At the risk of being too repetitive, use methods from this chapter, not previous chapters or other materials. Deploying non-Chapter 4 methods here will likely not earn full credit. Do these problems with your own code, or code from this book. I encourage you to check your work with library functions. However, check with your instructor first to see what’s allowed. Unless stated explicitly otherwise, avoid use of libraries in your solutions.
#1: Poisson
Revisit exercise #1 from §3.5.
- Approximate the sampling distribution for \(\hat{\theta}_n\) using the CLT.
- Now do it using the asymptotic distribution of the MLE.
- Using data values provided in §3.5 #1, test the hypothesis in #1c using your results from parts #a and #b above.
- Provide a 95% CI using your results from parts #a and #b above.
#2: Exponential
Revisit exercise #2 from §3.5.
- Why might it be difficult to approximate the sampling distribution for \(\hat{\theta}_n\) using the CLT? (It’s not impossible, but I would treat this as a challenge problem and move on to #b.)

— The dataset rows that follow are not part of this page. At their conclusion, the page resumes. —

Ti 9.942 4.142 4.112
N 1.243 4.556 4.112
Ti 3.314 4.971 4.112
N 5.385 5.385 4.112
Ti 7.456 5.799 4.112
N 9.527 6.214 4.112
Ti 0.828 6.628 4.112
N 2.9 7.042 4.112
Ti 4.971 7.456 4.112
N 7.042 7.87 4.112
Ti 9.113 8.285 4.112
N 0.414 8.699 4.112
Ti 2.485 9.113 4.112
N 4.556 9.527 4.112
Ti 6.628 9.942 4.112
N 8.699 10.356 4.112
N 10.767 0.001 6.246
Ti 2.068 0.423 6.223
N 4.143 0.832 6.245
Ti 6.229 1.232 6.227
Ti 10.338 2.068 6.239
N 1.654 2.488 6.248
Ti 3.729 2.927 6.225
Ti 7.868 3.706 6.234
N 9.944 4.139 6.248
Ti 1.264 4.56 6.232
Ti 5.362 5.398 6.226
N 7.455 5.795 6.245
Ti 9.532 6.205 6.225
N 0.832 6.627 6.248
Ti 2.919 7.022 6.228
Ti 7.026 7.878 6.22
N 9.111 8.284 6.243
Ti 0.415 8.698 6.229
N 2.486 9.112 6.244
Ti 4.567 9.511 6.221
Ti 8.683 10.37 6.228
N 8.282 1.654 6.263
N 5.799 3.315 6.253
N 3.316 4.973 6.268
N 4.971 7.457 6.273
N 6.626 9.94 6.252
Ti 10.768 0 8.248
Ti 4.143 0.828 8.234
Ti 1.663 2.487 8.249
Ti 9.935 4.137 8.248
Ti 7.459 5.798 8.236
Ti 9.112 8.28 8.237
Ti 2.485 9.12 8.237
N 6.185 1.246 8.322
Ti 5.8 3.316 8.258
N 5.416 5.384 8.319
Ti 0.83 6.63 8.251
N 2.885 7.069 8.322
N 7.064 7.854 8.313
N 4.532 9.54 8.314
Ti 6.614 9.924 8.344
N 8.714 10.332 8.321
N 2.069 0.418 8.385
Ti 8.268 1.638 8.389
N 10.364 2.071 8.374
N 3.728 2.896 8.37
N 7.866 3.733 8.373
N 1.237 4.555 8.373
Ti 3.314 4.97 8.445
N 9.53 6.208 8.386
Ti 4.98 7.467 8.395
N 0.414 8.698 8.387
Au 3.692 5.503 10.929
Au 6.607 9.906 10.949
Au 8.058 1.346 10.986
Au 5.194 7.76 11.099
Au 4.416 6.505 13.288

A slab (Au5N52Ti52), relaxed in RPBE with the first 52 atoms held:
109
Lattice="10.77 0 0 0 10.77 0 0 0 24.9" pbc="T T F"
N 0 0 2
Ti 2.071 0.414 2
N 4.142 0.828 2
Ti 6.214 1.243 2
N 8.285 1.657 2
Ti 10.356 2.071 2
N 1.657 2.485 2
Ti 3.728 2.9 2
N 5.799 3.314 2
Ti 7.87 3.728 2
N 9.942 4.142 2
Ti 1.243 4.556 2
N 3.314 4.971 2
Ti 5.385 5.385 2
N 7.456 5.799 2
Ti 9.527 6.214 2
N 0.828 6.628 2
Ti 2.9 7.042 2
N 4.971 7.456 2
Ti 7.042 7.87 2
N 9.113 8.285 2
Ti 0.414 8.699 2
N 2.485 9.113 2
Ti 4.556 9.527 2
N 6.628 9.942 2
Ti 8.699 10.356 2
Ti 0 0 4.112
N 2.071 0.414 4.112
Ti 4.142 0.828 4.112
N 6.214 1.243 4.112
Ti 8.285 1.657 4.112
N 10.356 2.071 4.112
Ti 1.657 2.485 4.112
N 3.728 2.9 4.112
Ti 5.799 3.314 4.112
N 7.87 3.728 4.112
Ti 9.942 4.142 4.112
N 1.243 4.556 4.112
Ti 3.314 4.971 4.112
N 5.385 5.385 4.112
Ti 7.456 5.799 4.112
N 9.527 6.214 4.112
Ti 0.828 6.628 4.112
N 2.9 7.042 4.112
Ti 4.971 7.456 4.112
N 7.042 7.87 4.112
Ti 9.113 8.285 4.112
N 0.414 8.699 4.112
Ti 2.485 9.113 4.112
N 4.556 9.527 4.112
Ti 6.628 9.942 4.112
N 8.699 10.356 4.112
N 10.767 0.005 6.291
Ti 2.065 0.442 6.277
N 4.143 0.831 6.285
Ti 6.227 1.228 6.275
N 8.286 1.654 6.309
Ti 10.356 2.071 6.298
N 1.655 2.488 6.309
Ti 3.714 2.914 6.274
N 5.799 3.312 6.285
Ti 7.876 3.701 6.277
N 9.944 4.137 6.29
Ti 1.258 4.538 6.281
N 3.315 4.973 6.301
Ti 5.374 5.396 6.271
N 7.456 5.794 6.281
Ti 9.529 6.204 6.271
N 0.831 6.626 6.282
Ti 2.913 7.029 6.27
N 4.971 7.456 6.298
Ti 7.028 7.883 6.27
N 9.111 8.286 6.282
Ti 0.413 8.708 6.271
N 2.486 9.118 6.281
Ti 4.568 9.517 6.271
N 6.626 9.94 6.301
Ti 8.684 10.374 6.281
Ti 0.005 0.011 8.326
Ti 4.138 0.829 8.31
Ti 5.804 3.315 8.31
Ti 9.937 4.132 8.326
Ti 7.459 5.797 8.3
Ti 0.825 6.631 8.303
Ti 9.117 8.282 8.303
Ti 2.483 9.116 8.3
N 6.191 1.243 8.412
N 3.751 2.9 8.411
N 1.23 4.58 8.409
Ti 3.327 4.988 8.443
N 5.407 5.378 8.404
N 2.882 7.059 8.402
Ti 4.97 7.455 8.437
N 7.059 7.854 8.401
N 4.535 9.534 8.404
Ti 6.613 9.923 8.443
N 8.711 10.332 8.408
N 2.074 0.411 8.462
Ti 8.26 1.633 8.488
N 10.356 2.071 8.455
Ti 1.681 2.508 8.488
N 7.867 3.731 8.462
N 9.528 6.212 8.472
N 0.413 8.7 8.472
Au 8.028 1.186 11.154
Au 1.935 2.946 11.154
Au 3.472 5.233 11.174
Au 4.972 7.457 11.185
Au 6.482 9.675 11.174

A slab (Au5N52Ti52), relaxed in PBEsol with the first 52 atoms held:
109
Lattice="10.77 0 0 0 10.77 0 0 0 24.9" pbc="T T F"
N 0 0 2
Ti 2.071 0.414 2
N 4.142 0.828 2
Ti 6.214 1.243 2
N 8.285 1.657 2
Ti 10.356 2.071 2
N 1.657 2.485 2
Ti 3.728 2.9 2
N 5.799 3.314 2
Ti 7.87 3.728 2
N 9.942 4.142 2
Ti 1.243 4.556 2
N 3.314 4.971 2
Ti 5.385 5.385 2
N 7.456 5.799 2
Ti 9.527 6.214 2
N 0.828 6.628 2
Ti 2.9 7.042 2
N 4.971 7.456 2
Ti 7.042 7.87 2
N 9.113 8.285 2
Ti 0.414 8.699 2
N 2.485 9.113 2
Ti 4.556 9.527 2
N 6.628 9.942 2
Ti 8.699 10.356 2
Ti 0 0 4.112
N 2.071 0.414 4.112
Ti 4.142 0.828 4.112
N 6.214 1.243 4.112
Ti 8.285 1.657 4.112
N 10.356 2.071 4.112
Ti 1.657 2.485 4.112
N 3.728 2.9 4.112
Ti 5.799 3.314 4.112
N 7.87 3.728 4.112
Ti 9.942 4.142 4.112
N 1.243 4.556 4.112
Ti 3.314 4.971 4.112
N 5.385 5.385 4.112
Ti 7.456 5.799 4.112
N 9.527 6.214 4.112
Ti 0.828 6.628 4.112
N 2.9 7.042 4.112
Ti 4.971 7.456 4.112
N 7.042 7.87 4.112
Ti 9.113 8.285 4.112
N 0.414 8.699 4.112
Ti 2.485 9.113 4.112
N 4.556 9.527 4.112
Ti 6.628 9.942 4.112
N 8.699 10.356 4.112
N 10.767 0.005 6.232
Ti 2.065 0.439 6.21
N 4.142 0.83 6.227
Ti 6.226 1.228 6.206
N 8.286 1.653 6.246
Ti 10.356 2.071 6.225
N 1.656 2.489 6.245
Ti 3.715 2.914 6.205
N 5.8 3.313 6.226
Ti 7.877 3.703 6.21
N 9.944 4.138 6.231
Ti 1.257 4.541 6.209
N 3.316 4.973 6.239
Ti 5.373 5.397 6.204
N 7.456 5.795 6.223
Ti 9.529 6.204 6.204
N 0.831 6.627 6.223
Ti 2.915 7.031 6.204
N 4.971 7.456 6.238
Ti 7.026 7.882 6.204
N 9.111 8.285 6.223
Ti 0.413 8.708 6.205
N 2.486 9.118 6.223
Ti 4.568 9.516 6.205
N 6.626 9.939 6.239
Ti 8.684 10.372 6.208
Ti 0.002 0.012 8.221
Ti 4.139 0.83 8.208
Ti 5.802 3.315 8.207
Ti 9.939 4.131 8.22
Ti 7.458 5.797 8.199
Ti 0.827 6.63 8.2
Ti 9.114 8.283 8.2
Ti 2.485 9.116 8.199
N 2.073 0.412 8.345
N 6.186 1.246 8.297
Ti 8.265 1.637 8.339
N 10.356 2.072 8.34
Ti 1.676 2.506 8.34
N 3.757 2.898 8.293
N 7.868 3.73 8.345
N 1.225 4.586 8.288
Ti 3.324 4.984 8.318
N 5.41 5.376 8.292
N 9.528 6.212 8.35
N 2.879 7.062 8.29
Ti 4.971 7.456 8.318
N 7.063 7.851 8.289
N 0.413 8.701 8.35
N 4.532 9.538 8.293
Ti 6.616 9.927 8.318
N 8.717 10.325 8.284
Au 8.015 1.002 10.886
Au 1.995 3.087 10.889
Au 3.504 5.284 10.932
Au 6.455 9.611 10.932
Au 4.974 7.451 10.954

A slab (Au5N52Ti52), relaxed in RPBE with the first 52 atoms held:
109
Lattice="10.77 0 0 0 10.77 0 0 0 24.9" pbc="T T F"
N 0 0 2
Ti 2.071 0.414 2
N 4.142 0.828 2
Ti 6.214 1.243 2
N 8.285 1.657 2
Ti 10.356 2.071 2
N 1.657 2.485 2
Ti 3.728 2.9 2
N 5.799 3.314 2
Ti 7.87 3.728 2
N 9.942 4.142 2
Ti 1.243 4.556 2
N 3.314 4.971 2
Ti 5.385 5.385 2
N 7.456 5.799 2
Ti 9.527 6.214 2
N 0.828 6.628 2
Ti 2.9 7.042 2
N 4.971 7.456 2
Ti 7.042 7.87 2
N 9.113 8.285 2
Ti 0.414 8.699 2
N 2.485 9.113 2
Ti 4.556 9.527 2
N 6.628 9.942 2
Ti 8.699 10.356 2
Ti 0 0 4.112
N 2.071 0.414 4.112
Ti 4.142 0.828 4.112
N 6.214 1.243 4.112
Ti 8.285 1.657 4.112
N 10.356 2.071 4.112
Ti 1.657 2.485 4.112
N 3.728 2.9 4.112
Ti 5.799 3.314 4.112
N 7.87 3.728 4.112
Ti 9.942 4.142 4.112
N 1.243 4.556 4.112
Ti 3.314 4.971 4.112
N 5.385 5.385 4.112
Ti 7.456 5.799 4.112
N 9.527 6.214 4.112
Ti 0.828 6.628 4.112
N 2.9 7.042 4.112
Ti 4.971 7.456 4.112
N 7.042 7.87 4.112
Ti 9.113 8.285 4.112
N 0.414 8.699 4.112
Ti 2.485 9.113 4.112
N 4.556 9.527 4.112
Ti 6.628 9.942 4.112
N 8.699 10.356 4.112
N 10.766 0.001 6.284
Ti 2.069 0.422 6.269
N 4.144 0.832 6.281
Ti 6.23 1.231 6.276
N 8.283 1.654 6.305
Ti 10.338 2.068 6.286
N 1.655 2.488 6.286
Ti 3.729 2.926 6.271
N 5.799 3.315 6.29
Ti 7.867 3.706 6.281
N 9.944 4.139 6.285
Ti 1.264 4.559 6.278
N 3.315 4.973 6.311
Ti 5.363 5.398 6.273
N 7.453 5.795 6.282
Ti 9.531 6.205 6.271
N 0.833 6.627 6.286
Ti 2.918 7.023 6.275
N 4.971 7.456 6.314
Ti 7.025 7.879 6.268
N 9.11 8.284 6.28
Ti 0.415 8.698 6.275
N 2.487 9.111 6.281
Ti 4.569 9.512 6.269
N 6.626 9.94 6.296
Ti 8.682 10.37 6.276
Ti 0.002 0.002 8.314
Ti 4.141 0.828 8.299
Ti 1.664 2.489 8.317
Ti 5.799 3.316 8.324
Ti 9.934 4.136 8.313
Ti 7.461 5.798 8.301
Ti 0.828 6.628 8.319
Ti 9.115 8.279 8.302
Ti 2.482 9.119 8.303
N 6.189 1.246 8.413
N 5.409 5.384 8.414
N 2.887 7.065 8.409
N 7.061 7.855 8.403
N 4.534 9.538 8.403
Ti 6.615 9.924 8.433
N 8.713 10.334 8.408
N 2.07 0.418 8.471
Ti 8.269 1.637 8.477
N 10.366 2.071 8.458
N 3.729 2.896 8.457
N 7.866 3.733 8.458
N 1.236 4.555 8.456
Ti 3.317 4.976 8.53
N 9.529 6.208 8.472
Ti 4.98 7.469 8.47
N 0.414 8.697 8.473
Au 3.587 5.446 11.12
Au 6.61 9.899 11.136
Au 8.121 1.372 11.177
Au 5.139 7.738 11.315
Au 4.254 6.491 13.55

A slab (Au5N52Ti52), relaxed in PBEsol with the first 52 atoms held:
109
Lattice="10.77 0 0 0 10.77 0 0 0 24.9" pbc="T T F"
N 0 0 2
Ti 2.071 0.414 2
N 4.142 0.828 2
Ti 6.214 1.243 2
N 8.285 1.657 2
Ti 10.356 2.071 2
N 1.657 2.485 2
Ti 3.728 2.9 2
N 5.799 3.314 2
Ti 7.87 3.728 2
N 9.942 4.142 2
Ti 1.243 4.556 2
N 3.314 4.971 2
Ti 5.385 5.385 2
N 7.456 5.799 2
Ti 9.527 6.214 2
N 0.828 6.628 2
Ti 2.9 7.042 2
N 4.971 7.456 2
Ti 7.042 7.87 2
N 9.113 8.285 2
Ti 0.414 8.699 2
N 2.485 9.113 2
Ti 4.556 9.527 2
N 6.628 9.942 2
Ti 8.699 10.356 2
Ti 0 0 4.112
N 2.071 0.414 4.112
Ti 4.142 0.828 4.112
N 6.214 1.243 4.112
Ti 8.285 1.657 4.112
N 10.356 2.071 4.112
Ti 1.657 2.485 4.112
N 3.728 2.9 4.112
Ti 5.799 3.314 4.112
N 7.87 3.728 4.112
Ti 9.942 4.142 4.112
N 1.243 4.556 4.112
Ti 3.314 4.971 4.112
N 5.385 5.385 4.112
Ti 7.456 5.799 4.112
N 9.527 6.214 4.112
Ti 0.828 6.628 4.112
N 2.9 7.042 4.112
Ti 4.971 7.456 4.112
N 7.042 7.87 4.112
Ti 9.113 8.285 4.112
N 0.414 8.699 4.112
Ti 2.485 9.113 4.112
N 4.556 9.527 4.112
Ti 6.628 9.942 4.112
N 8.699 10.356 4.112
N 10.764 0.001 6.224
Ti 2.07 0.423 6.199
N 4.146 0.829 6.224
Ti 6.232 1.223 6.21
N 8.284 1.652 6.24
Ti 10.339 2.067 6.211
N 1.656 2.487 6.224
Ti 3.734 2.913 6.202
N 5.803 3.31 6.227
Ti 7.875 3.704 6.206
N 9.944 4.14 6.224
Ti 1.254 4.559 6.208
Ti 5.371 5.395 6.207
N 7.456 5.796 6.219
Ti 9.53 6.208 6.201
N 0.829 6.629 6.222
Ti 2.912 7.032 6.21
Ti 7.024 7.883 6.205
N 9.107 8.286 6.224
Ti 0.408 8.702 6.204
N 2.485 9.115 6.22
Ti 4.571 9.515 6.207
N 6.625 9.938 6.248
Ti 8.675 10.368 6.212
N 3.316 4.973 6.255
N 4.968 7.454 6.27
Ti 0 0.006 8.207
Ti 4.143 0.833 8.201
Ti 1.662 2.489 8.206
Ti 5.812 3.316 8.209
Ti 9.942 4.137 8.209
Ti 7.461 5.795 8.193
Ti 0.823 6.636 8.204
Ti 9.11 8.284 8.203
Ti 2.477 9.12 8.196
N 2.068 0.421 8.346
N 6.19 1.252 8.303
Ti 8.278 1.643 8.334
N 10.379 2.073 8.321
N 7.868 3.739 8.321
Ti 3.311 4.959 8.317
N 5.44 5.359 8.279
N 9.528 6.209 8.348
N 2.848 7.087 8.272
Ti 4.97 7.452 8.35
N 7.055 7.848 8.309
N 0.408 8.7 8.348
N 4.527 9.534 8.307
Ti 6.602 9.907 8.347
N 8.721 10.336 8.298
N 3.73 2.902 8.352
N 1.243 4.558 8.356
Au 3.994 6.112 10.628
Au 8.488 1.82 10.922
Au 6.993 10.453 10.877
Au 5.509 8.383 11.091
Au 4.41 7.025 13.038

A slab (Au6N52Ti52), relaxed in r2SCAN+rVV10 with the first 52 atoms held:
110
Lattice="10.77 0 0 0 10.77 0 0 0 24.9" pbc="T T F"
N 0 0 2
Ti 2.071 0.414 2
N 4.142 0.828 2
Ti 6.214 1.243 2
N 8.285 1.657 2
Ti 10.356 2.071 2
N 1.657 2.485 2
Ti 3.728 2.9 2
N 5.799 3.314 2
Ti 7.87 3.728 2
N 9.942 4.142 2
Ti 1.243 4.556 2
N 3.314 4.971 2
Ti 5.385 5.385 2
N 7.456 5.799 2
Ti 9.527 6.214 2
N 0.828 6.628 2
Ti 2.9 7.042 2
N 4.971 7.456 2
Ti 7.042 7.87 2
N 9.113 8.285 2
Ti 0.414 8.699 2
N 2.485 9.113 2
Ti 4.556 9.527 2
N 6.628 9.942 2
Ti 8.699 10.356 2
Ti 0 0 4.112
N 2.071 0.414 4.112
Ti 4.142 0.828 4.112
N 6.214 1.243 4.112
Ti 8.285 1.657 4.112
N 10.356 2.071 4.112
Ti 1.657 2.485 4.112
N 3.728 2.9 4.112
Ti 5.799 3.314 4.112
N 7.87 3.728 4.112
Ti 9.942 4.142 4.112
N 1.243 4.556 4.112
Ti 3.314 4.971 4.112
N 5.385 5.385 4.112
Ti 7.456 5.799 4.112
N 9.527 6.214 4.112
Ti 0.828 6.628 4.112
N 2.9 7.042 4.112
Ti 4.971 7.456 4.112
N 7.042 7.87 4.112
Ti 9.113 8.285 4.112
N 0.414 8.699 4.112
Ti 2.485 9.113 4.112
N 4.556 9.527 4.112
Ti 6.628 9.942 4.112
N 8.699 10.356 4.112
N 10.768 0.001 6.247
Ti 2.081 0.429 6.225
Ti 6.203 1.239 6.238
Ti 10.354 2.07 6.227
Ti 3.736 2.899 6.232
Ti 7.868 3.71 6.22
N 9.945 4.141 6.245
Ti 1.261 4.55 6.236
Ti 5.377 5.371 6.224
N 7.456 5.799 6.242
Ti 9.532 6.214 6.229
N 0.831 6.626 6.246
Ti 2.903 7.027 6.231
N 4.97 7.457 6.246
Ti 7.038 7.888 6.233
Ti 0.408 8.698 6.232
N 2.486 9.113 6.244
Ti 4.562 9.546 6.228
Ti 8.681 10.366 6.233
N 4.14 0.831 6.273
N 8.282 1.656 6.27
N 1.66 2.486 6.274
N 5.802 3.312 6.257
N 3.317 4.97 6.258
N 9.109 8.287 6.25
N 6.623 9.943 6.26
Ti 0 -0.001 8.247
Ti 9.942 4.141 8.246
Ti 7.457 5.796 8.238
Ti 0.832 6.625 8.249
Ti 4.972 7.454 8.247
Ti 2.484 9.115 8.241
N 2.05 0.386 8.324
N 6.198 1.242 8.286
Ti 8.296 1.662 8.345
Ti 1.642 2.489 8.327
N 3.757 2.918 8.267
Ti 5.821 3.311 8.338
N 7.889 3.75 8.322
N 5.404 5.406 8.326
Ti 9.104 8.287 8.257
N 4.539 9.504 8.328
N 8.718 10.357 8.327
Ti 4.118 0.835 8.395
N 10.358 2.073 8.39
N 1.229 4.557 8.355
Ti 3.325 4.971 8.357
N 9.529 6.213 8.389
N 2.895 7.054 8.369
N 7.042 7.847 8.354
N 0.41 8.699 8.39
Ti 6.618 9.947 8.355
Au 3.05 2.2 10.809
Au 4.786 0.263 10.999
Au 7.385 1.565 10.951
Au 5.629 3.485 11.028
Au 3.313 4.875 11.007
Au 7.102 9.659 10.97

- Approximate the sampling distribution for \(\hat{\theta}_n\) using the asymptotic distribution of the MLE.
- Using data values provided in §3.5 #2, test the hypothesis in #1c using your results from part #b above.
- Provide a 95% CI using your results from part #b above.
#3: Scale-1 Pareto
Revisit exercise #3 from §3.5.
- Why might it be difficult to approximate the sampling distribution for \(\hat{\theta}_n\) using the CLT? (It’s not impossible, but I would treat this as a challenge problem and move on to #b.)
- Approximate the sampling distribution for \(\hat{\theta}_n\) using the asymptotic distribution of the MLE.
- Using data values provided in §3.5 #3, test the hypothesis in #1c using your results from part #b above.
- Provide a 95% CI using your results from part #b above.
#4: Update monty.bern with asymptotic calculations
Update monty.bern from §1.4, and possibly also
§3.5 #6, to include approximate Gaussian testing and
CI calculations from this chapter, including optional visuals. Follow these
specifications.
- Provide both ordinary and Wald CIs if the data have at least one head and one tail.
- Otherwise, provide an adjusted Wald interval, and be sure to note which interval is provided with your output.
- Update your MC CI implementation to use a modified \(\hat{\theta}_n\) from the adjusted Wald interval in the case where the sample does not contain at least one head or tail.
- Check
N, and ifN == -1use an asymptotic approximation instead of MC or exact calculations. That way the same library function can be used for any of the methods you’ve learned so far. - Test this new capability by checking that results are similar to those you got on earlier homeworks. (Careful, they won’t be identical.)
#5: Revisit Bernoulli
Revisit any of Exercises #2 (silicone wafers), #3 (PVC or copper piping), or #4 (GPS speed vs. speedometer) from §1.5, but do it with an asymptotic approximation, including CIs. (This will be pretty easy if you already did #4 above.)
#6: Explore Wald adjustments
Study the adjusted Wald CI, and contrast it to the Clopper and Pearson (1934) interval
provided by binom.test in R, when the observed data has all \(n\) heads, and
no tails, for \(n=2, \dots, 100\). Plot the upper and lower bounds for both
intervals, on the same axes, as a function of \(n\). That’s four lines on one
plot (use color/line types). (This is easier if you’ve already done #4 above.)